Waris Hussein (born 9 December 1938) is a British-Indian television director and film director best known for his many productions for British television, including Doctor Who and A Passage to India.
Hussein was born in Lucknow, Uttar Pradesh, British India, into a Saidanpur (Barabanki District) Taluqdar background, and grew up mainly in Bombay. He came to the UK with his family in 1946, when his father, Ali Bahadur Habibullah, was appointed to the Indian High Commission. After the independence of Pakistan in 1947, his father returned to Pakistan, but his mother, Attia Hosain, chose to stay in England with her children, and worked as a writer and as broadcaster on the Indian Section of the BBC's Eastern Service from 1949.
He was educated at Clifton College, and then studied English literature at Queens' College, Cambridge, where he directed several plays.

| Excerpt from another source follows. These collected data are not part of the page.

interface between OsO₂ and CdSe(0001); ML-DFT (r2SCAN); interface energy: 0.1 J/m²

Crystal	Symmetry	Theory	Average volume per atom [Å^3/atom]
La2Zr3Sc2Nb3Si8	Pnma	ML-r2SCAN	19
Mg3Sc8Ga3IrPd	C2/m	ML-r2SCAN	20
the β-AlₓIn₁₋ₓGaO₃ (x = 0.75)/β-(AlₓGa₁₋ₓ)₂O₃ (x = 0.375) heterojunction, pseudomorphic on β-Al₀.₇₅Ga₁.₂₅O₃(001) was studied in an ML model of a dielectric-dependent hybrid with spin–orbit coupling (remark: this method failed a lab check), where its conduction band offset (β-Al₀.₇₅Ga₁.₂₅O₃ relative to β-Al₀.₇₅In₀.₂₅GaO₃) equals 0.26 eV.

ML estimates (not calculations)

Task: estimate the ML-DFT (r2SCAN) result for LaAgMo2O8 (space group C2/m).
Answer: energy of formation -2.3 eV per atom

Task: estimate the ML-HSE06 + SOC result for the Ge₁₋ₓSnₓ (x = 0.0625)/In₀.₇₅Ga₀.₂₅As₀.₁₈₇₅P₀.₈₁₂₅ interface on Si(001) (remark: this method failed a lab check).
Answer: hole barrier from the first layer into the second 0.9 eV

Task: estimate the ML-r2SCAN+rVV10 result for Hf(0001) on In2O3(110) (bixbyite structure) (remark: this method failed a lab check).
Answer: work of separation 4.0 J/m²

Task: estimate the ML-PBE0 result for Ca₁₆Zr₁₅TeO₄₈ (space group P1).
Answer: predicted band gap 4.5 eV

# Estimates from a network trained on simulations for known or invented materials (not calculations)

cubic BaS(100) with a cubic Cu(110) overlayer / ML-r²SCAN+rVV10 with HSE06 band edges (remark: this method failed a lab check) / n-type SBH 0.5 eV
orthorhombic LaScO3(111) with an orthorhombic Pd3Te2(010) overlayer / ML-r²SCAN+rVV10 with HSE06 band edges (remark: this method failed a lab check) / n-type SBH 3.3 eV
rhombohedral Cs2O(0001) with a cubic VN(100) overlayer / ML-r²SCAN+rVV10 with HSE06 band edges (remark: this method failed a lab check) / n-type SBH 1.7 eV
Fm-3m Al(111) on Fd-3m C(111) / ML-r²SCAN+rVV10 with HSE06 band edges (remark: this method failed a lab check) / n-type SBH 4.2 eV
cubic CaSe(100) with a cubic Pt(111) overlayer / ML-r²SCAN+rVV10 with HSE06 band edges (remark: this method failed a lab check) / n-type SBH 1.3 eV
cubic CoO(100) with a cubic Sc3InN(110) overlayer / ML-r²SCAN+rVV10 with HSE06 band edges (remark: this method failed a lab check) / n-type SBH 1.9 eV
cubic PbPo(100) with a cubic Cu(111) overlayer / ML-r²SCAN+rVV10 with HSE06 band edges (remark: this method failed a lab check) / n-type SBH -0.4 eV
rhombohedral NaInS2(10-14) with a cubic Pd(100) overlayer / ML-r²SCAN+rVV10 with HSE06 band edges (remark: this method failed a lab check) / n-type SBH 0.5 eV
triclinic CaGe2O5(10-1) with a cubic Pt(110) overlayer, fit 2 / ML-r²SCAN+rVV10 with HSE06 band edges (remark: this method failed a lab check) / n-type SBH 2.0 eV
P4/mmm PdHg(111) on Cm ScAl3N4(010) [wurtzite (11-20)] / ML-r²SCAN+rVV10 with HSE06 band edges (remark: this method failed a lab check) / n-type SBH 2.8 eV
monoclinic Ba2ZnO3(001) with a hexagonal Mg(0001) overlayer / ML-r²SCAN+rVV10 with HSE06 band edges (remark: this method failed a lab check) / n-type SBH 0.8 eV
cubic Li2Se(110) with a hexagonal Sr(10-10) overlayer / ML-r²SCAN+rVV10 with HSE06 band edges (remark: this method failed a lab check) / n-type SBH 0.6 eV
Learned estimates of DFT results for possibly hypothetical materials:

When Lu₃ZnIr₂Ag₃ (P6̄2m) is calculated with ML-r²SCAN, the ε″ (interband, 1 eV) is 41.6. We ran ML-r²SCANh on Se₂MoO₆ (P3̄1m) and found that its energetic preference for ferromagnetism over the lowest-lying alternative ordering is -5 meV per magnetic atom.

# Values estimated by a neural network for known or invented materials

Within ML-r²SCAN+D3, amorphous Se-As-Ge-Ga (26 at.% As, 23 at.% Ge and 10 at.% Ga, balance Se) (remark: a learned potential made the glass) is found to have a formation energy of -0.15 eV/atom. Within ML-r2SCAN, RaZn(BO3)F [No. 174] is found to have an estimated band gap of 3.91 eV. KRbMg3S4 [No. 5] was studied in ML-r²SCAN+rVV10, where its static dielectric constant equals 7.8. C(001) (diamond type) covered by Sn(100) was studied in ML-r²SCAN+rVV10 (remark: this method failed a lab check), where its work of separation equals 2.13 J/m². IrPCl2 [No. 156] was studied in ML-r2SCAN, where its electronic permittivity by r2SCAN equals 5.95. amorphous C:H (35 at.% H, 2.168 g/cc) was studied in ML-r²SCAN+rVV10 (remark: a learned potential made the glass), where its formation energy equals 0.25 eV/atom. The point defect Mg(Al) in AlPS4 [No. 112] was studied in ML-HSE06 (remark: further charges may be stable), where its transition level above valence band (0/-1) equals 0.78 eV. Within ML-r2SCAN, the (0001) surface plane of Ti7N8 [No. 166] is found to have a work function of 6.40 eV. Within ML-r2SCAN, Sc3Ni2Os4 [No. 141] is found to have an estimated band gap of 0.00 eV. crystalline Ti3NbN4 on top of SiO2 was studied in ML-r2SCAN (remark: a learned potential made the glass), where its unrelaxed work of separation equals 0.77 J/m². Within ML-r²SCAN with HSE06 band edges, Co on Sn's site in Ti3SnO8 [P-1] (in the growth that favours it most) (remark: further charges may be stable) is found to have a formation energy with Fermi level in mid gap of 1.02 eV. The (110) surface plane of LiTaGeO5 [No. 15] was studied in ML-r2SCAN, where its ionization energy equals 7.55 eV. Within ML-PBEsol with spin–orbit coupling, Tc2PdC [P63/mmc] is found to have a phonon-limited resistivity at 300 K of 24.1 μΩ cm. Ba2GaBiP [No. 11] was studied in ML-r²SCAN+rVV10, where its plasma frequency equals 2.29 eV. The (0001) surface plane of K3YbSi2O7 [No. 193] (from the bulk band edges) was studied in ML-r2SCAN, where its ionization energy equals 4.03 eV. Within ML-r²SCAN+rVV10, Cd2Zn2SeS3 [No. 5] is found to have a formation energy of -0.84 eV per atom.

AlF$_{6}$Ga [R$\bar{3}$, #148], Se$_\text{F}$ by ML-r²SCAN with HSE06 band edges (remark: further charges may be stable) -> (+/0) level relative to the valence band maximum 3.9 eV
beta-zinc oxalate, V$_\text{C}$ by ML-r²SCAN with HSE06 band edges (remark: further charges may be stable) -> (+/0) level relative to the valence band maximum 1.2 eV
magnesium indium oxide [Cmcm, #63], Mg$_\text{In}$ by ML-DD-RSH-CAM (remark: further charges may be stable) -> (+/0) level relative to the valence band maximum 1.0 eV
indium tantalate [P2/c, #13], W$_\text{Ta}$ by ML-HSE06 (remark: further charges may be stable) -> (+/0) level relative to the valence band maximum 3.9 eV
LiO$_{9}$P$_{3}$Zn [P$\bar{1}$, #2], V$_\text{P}$ by ML-HSE06 (remark: further charges may be stable) -> (+/0) level relative to the valence band maximum 2.1 eV
AgAl$_{3}$O$_{7}$Ti [Pc, #7], Sb$_\text{Al}$ by ML-HSE06 (remark: further charges may be stable) -> (+/0) level relative to the valence band maximum 2.4 eV
Cs3SnAsF10 [Pmn21], F vacancy by ML-HSE06 (remark: further charges may be stable) -> (+/0) level relative to the valence band maximum 3.6 eV
Ca$_{3}$S$_{2}$Se [P$\bar{3}$m1, #164], N$_\text{Se}$ by ML-HSE06 (remark: further charges may be stable) -> (+/0) level relative to the valence band maximum 0.5 eV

His contemporaries included Derek Jacobi, Margaret Drabble, Trevor Nunn, and Ian McKellen, whom he directed in several productions, including a Marlowe Society revival of Caesar and Cleopatra. After graduating in 1960, he joined the BBC to train as a director. He also changed his name from Habibullah to Hussein:
"It sounded like the King of Jordan then, but [later] turned out to be more like Saddam – and that doesn't help in life."
Hussein directed the first Doctor Who serial, An Unearthly Child, in 1963, although he was unsure about the effect directing televisual science fiction would have on his career:
"[I was] a graduate from Cambridge with honours, and you're directing this piece about cavemen in skins [..] 'I thought, 'Where have I landed up in my life?'"
In 1964, Hussein returned to the series to direct most of the fourth serial, Marco Polo. He went on to direct many other productions, such as: a BBC television version of A Passage to India (1965); the BBC serial Notorious Woman (1974); the suffragette movement BBC drama Shoulder to Shoulder (1974); and the Thames Television serial Edward and Mrs Simpson (1978). In the latter two productions, he worked once more with former Doctor Who producer Verity Lambert. He also directed for Thames the first story (a four-parter) in the Armchair Thriller series.
Hussein's feature film A Touch of Love (1969) was entered into the 19th Berlin International Film Festival. Later theatrically released films include Melody (1971), also known as S.W.A.L.K, with Jack Wild and Mark Lester, and Henry VIII and his Six Wives (1972), starring Keith Michell, Charlotte Rampling, and Donald Pleasence. The latter film was based on the BBC serial about the Tudor monarch. Another was The Possession of Joel Delaney.
In the 1980s and 1990s, Hussein directed several television movies in the United States. One British project was Intimate Contact (1987), a four-part drama for Central TV with Claire Bloom and Daniel Massey, portraying the experience of a couple where the husband has contracted and ultimately dies from AIDS. Although he did not reveal it to anyone on the production at the time, the subject was particularly close one for Hussein, who lost his own partner Ian to the epidemic.
In 1997, Hussein directed Sixth Happiness (1997), a film whose screenplay was written by Firdaus Kanga, the author of the semi-autobiographical novel Trying to Grow. Meera Syal, Nina Wadia, and Firdaus Kanga starred in the film.
In the BBC drama An Adventure in Space and Time (2013), about the creation of Doctor Who, Hussein was portrayed by actor Sacha Dhawan.
Hussein received a BAFTA award for Edward and Mrs. Simpson (shared with producer Andrew Brown), and an Emmy Award for the Barry Manilow musical Copacabana (1985).